It was good, but I didn't fall in love with them the way so many people have. Of the four, I liked The Tombs of Atuan the best, followed by Tehanu; the other two I was more lukewarm on. I enjoyed them well enough, I'm glad I read them, but something is missing for me, and I think it comes down to two things: the pacing, and Ged.
I don't dislike Ged, at all, and in Tombs of Atuan, especially, I liked him quite well. But I felt like I had too much distance from him, especially in A Wizard of Earthsea, which was supposed to be telling his story. I wanted a better view into his head, a better grip on what he was thinking and feeling. It made it hard for me to invest in him, and given that he's the central character in the series, it followed that I had a harder time investing in the books. It led to a lot of "telling not showing" in terms of how other characters were reacting to him, especially young Arren. Why is he inspiring such awe and devotion?
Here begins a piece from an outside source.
9.1}, "range_in_decades": 1.1, "H's_rate_over_D's": 1.0}, "250 °C": {"prefactor_THz": 23.0, "log10_of_the_rate_per_second": {"r²SCAN": 9.6, "HSE06": 10.1, "DD-PBE0": 10.1, "HISS": 10.4}, "range_in_decades": 0.8, "H's_rate_over_D's": 1.0}, "400 °C": {"prefactor_THz": 25.0, "log10_of_the_rate_per_second": {"r²SCAN": 10.4, "HSE06": 10.9, "DD-PBE0": 10.8, "HISS": 11.1}, "range_in_decades": 0.6, "H's_rate_over_D's": 1.0}}}, {"hop": "the proton moves to another O", "saddles_on_the_way": 1, "H_moves_Å": [1.1], "film's_change": {"furthest_move": "O by 0.68 Å", "move_over_0.5_Å": "3 O and 1 In", "bonds_broken": "2 In–O", "bonds_made": "1 In–O"}, "saddle": {"its_unstable_mode_moves_most": "H", "hydrogen": [{"nearest_O_Å": 1.183, "next_O_Å": 1.27, "between_those_O_Å": 2.39, "nearest_O's_metals": "In at 2.11 Å (6 O), In at 2.17 Å (6 O), In at 2.19 Å (6 O)", "Bader_charge_e": 0.61}], "atoms_within_3.5_Å_of_the_moving_H_xyz": "H 0.00 0.00 0.00; O 0.31 1.11 -0.24; O 0.09 -1.10 0.62; In 1.92 0.37 1.01; O 0.39 0.80 2.49; In -1.14 -2.44 -0.44; In -0.73 2.31 1.27; In -0.90 -0.92 2.55; O 0.26 -1.99 -2.05; O -2.21 0.84 1.80; In 0.13 2.42 -1.89; O 2.99 -0.94 -0.10; In 2.00 -2.56 -1.12; In -3.40 -0.41 0.56", "imaginary_wavenumber_cm⁻¹": 908}, "end": {"hydrogen_is": "a hydroxyl", "hydrogen": [{"nearest_O_Å": 1.002, "next_O_Å": 1.65, "between_those_O_Å": 2.58, "nearest_O's_metals": "In at 2.12 Å (6 O), In at 2.21 Å (6 O), In at 2.52 Å (6 O)", "Bader_charge_e": 0.61}]}, "end_over_the_start_eV": {"r²SCAN": 0.3, "HSE06": 0.16, "DD-PBE0": 0.17, "HISS": -0.01}, "barrier_eV": {"r²SCAN": 0.49, "HSE06": 0.4, "DD-PBE0": 0.4, "HISS": 0.31}, "barrier's_range_across_methods": {"eV": 0.18, "percent_of_their_mean": 45}, "zero-point_change_eV": -0.09, "rates": {"100 °C": {"prefactor_THz": 140.0, "log10_of_the_rate_per_second": {"r²SCAN": 7.5, "HSE06": 8.8, "DD-PBE0": 8.7, "HISS": 10.0}, "range_in_decades": 2.4, "H's_rate_over_D's": 4.1}, "250 °C": {"prefactor_THz": 51.0, "log10_of_the_rate_per_second": {"r²SCAN": 9.0, "HSE06": 9.9, "DD-PBE0": 9.8, "HISS": 10.7}, "range_in_decades": 1.7, "H's_rate_over_D's": 2.8}, "400 °C": {"prefactor_THz": 30.0, "log10_of_the_rate_per_second": {"r²SCAN": 9.8, "HSE06": 10.5, "DD-PBE0": 10.4, "HISS": 11.2}, "range_in_decades": 1.3, "H's_rate_over_D's": 2.3}}}, {"hop": "the proton moves to another O", "saddles_on_the_way": 2, "at_the_highest": "H turns on its O", "H_moves_Å": [3.06], "film's_change": {"furthest_move": "O by 0.63 Å", "move_over_0.5_Å": "2 O and 1 In", "bonds_broken": "2 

[-8.09, 2.42, 32.23], [-6.29, 3.68, 30.96], [-8.08, 2.42, 29.77], [-2.7, 3.67, 40.91], [-4.5, 2.42, 39.78], [-2.7, 3.67, 38.48], [-4.5, 2.42, 37.25], [-2.7, 3.67, 36.01], [-4.5, 2.42, 34.75], [-2.7, 3.67, 33.49], [-4.49, 2.42, 32.24], [-2.72, 3.68, 30.93], [-4.52, 2.42, 29.78], [-13.49, 1.17, 40.91], [-0.91, 4.92, 39.78], [-13.49, 1.18, 38.48], [-0.9, 4.92, 37.25], [-13.49, 1.17, 36.01], [-0.91, 4.92, 34.74], [-13.5, 1.17, 33.48], [-0.92, 4.92, 32.24], [-13.5, 1.17, 30.94], [-0.88, 4.92, 29.81], [-9.9, 1.17, 40.91], [-11.7, 4.92, 39.78], [-9.9, 1.18, 38.48], [-11.69, 4.92, 37.25], [-9.9, 1.17, 36.01], [-11.7, 4.92, 34.74], [-9.9, 1.17, 33.49], [-11.7, 4.92, 32.25], [-9.88, 1.17, 30.94], [-11.68, 4.92, 29.84], [-6.3, 1.17, 40.91], [-8.1, 4.92, 39.78], [-6.3, 1.18, 38.48], [-8.1, 4.92, 37.25], [-6.3, 1.17, 36.01], [-8.1, 4.92, 34.75], [-6.29, 1.18, 33.49], [-8.09, 4.92, 32.26], [-6.29, 1.16, 30.96], [-8.1, 4.92, 29.84], [-2.7, 1.17, 40.91], [-4.5, 4.92, 39.78], [-2.7, 1.18, 38.48], [-4.5, 4.92, 37.25], [-2.7, 1.17, 36.01], [-4.5, 4.92, 34.75], [-2.7, 1.18, 33.49], [-4.49, 4.92, 32.25], [-2.72, 1.16, 30.93], [-4.53, 4.92, 29.76]], "largest_force_eV_per_A": 0.152}, "notes_on_the_results": {"warnings": ["AlF₃'s bare levels, and so the dipole, are those of its partly filled plane, and may be far from a real surface's. So may the line-up, where the crystals hardly bond."]}, "run_times": ["structure search with the learned potential PET-MAD and D3 (224 atoms): 1,035 s on 16 vCPUs (Intel Xeon).", "r²SCAN+rVV10 potentials and edges of a bulk crystal in our DFT code (8 atoms): 9 s on 16 vCPUs (AMD EPYC).", "HSE06 band edges of a bulk crystal in our DFT code (8 atoms): 10 s on 16 vCPUs (Intel Xeon).", "r²SCAN+rVV10 relaxation of a slab in our DFT code, 3 runs (80 to 224 atoms): 162 to 2,576 s each on 16 vCPUs (AMD EPYC).", "r²SCAN+rVV10 single point of a slab in our DFT code, 3 runs (80 to 224 atoms): 54 to 456 s each on 16 vCPUs (AMD EPYC)."]}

This is related to my other issue with the books, which was the pacing. Long sections of exposition, not a great balance for books that are this short, and the only one of the four that didn't feel rushed in the resolution was Tombs of Atuan. This might be personal preference, and it might be my modern reading tastes, but I had a hard time sinking in to any of the others, losing myself in the characters and their world.
I do want to mention one other thing about Tehanu; when I was talking to Jed about my progress in reading the series (I was working on Farthest Shore at the time, and finding it slow going), he mentioned that he avoided reading Tehanu for many years because people described it to him as a "feminist polemic". This is a theme I see in GoodReads reviews, too, and I find it troublesome. Unless the very fact of pointing out that women are oppressed in a society that doesn't allow them to own land or practice magic or hold positions of authority make a book a "polemic", it doesn't even come close. Yes, the book certainly deals with themes regarding the treatment of women in the world of the book (in ways that reflect on our own world), but I found the touch fairly deft, even as LeGuin was making her points. If this is what a feminist polemic looks like, then I say the world needs a whole lot more of them.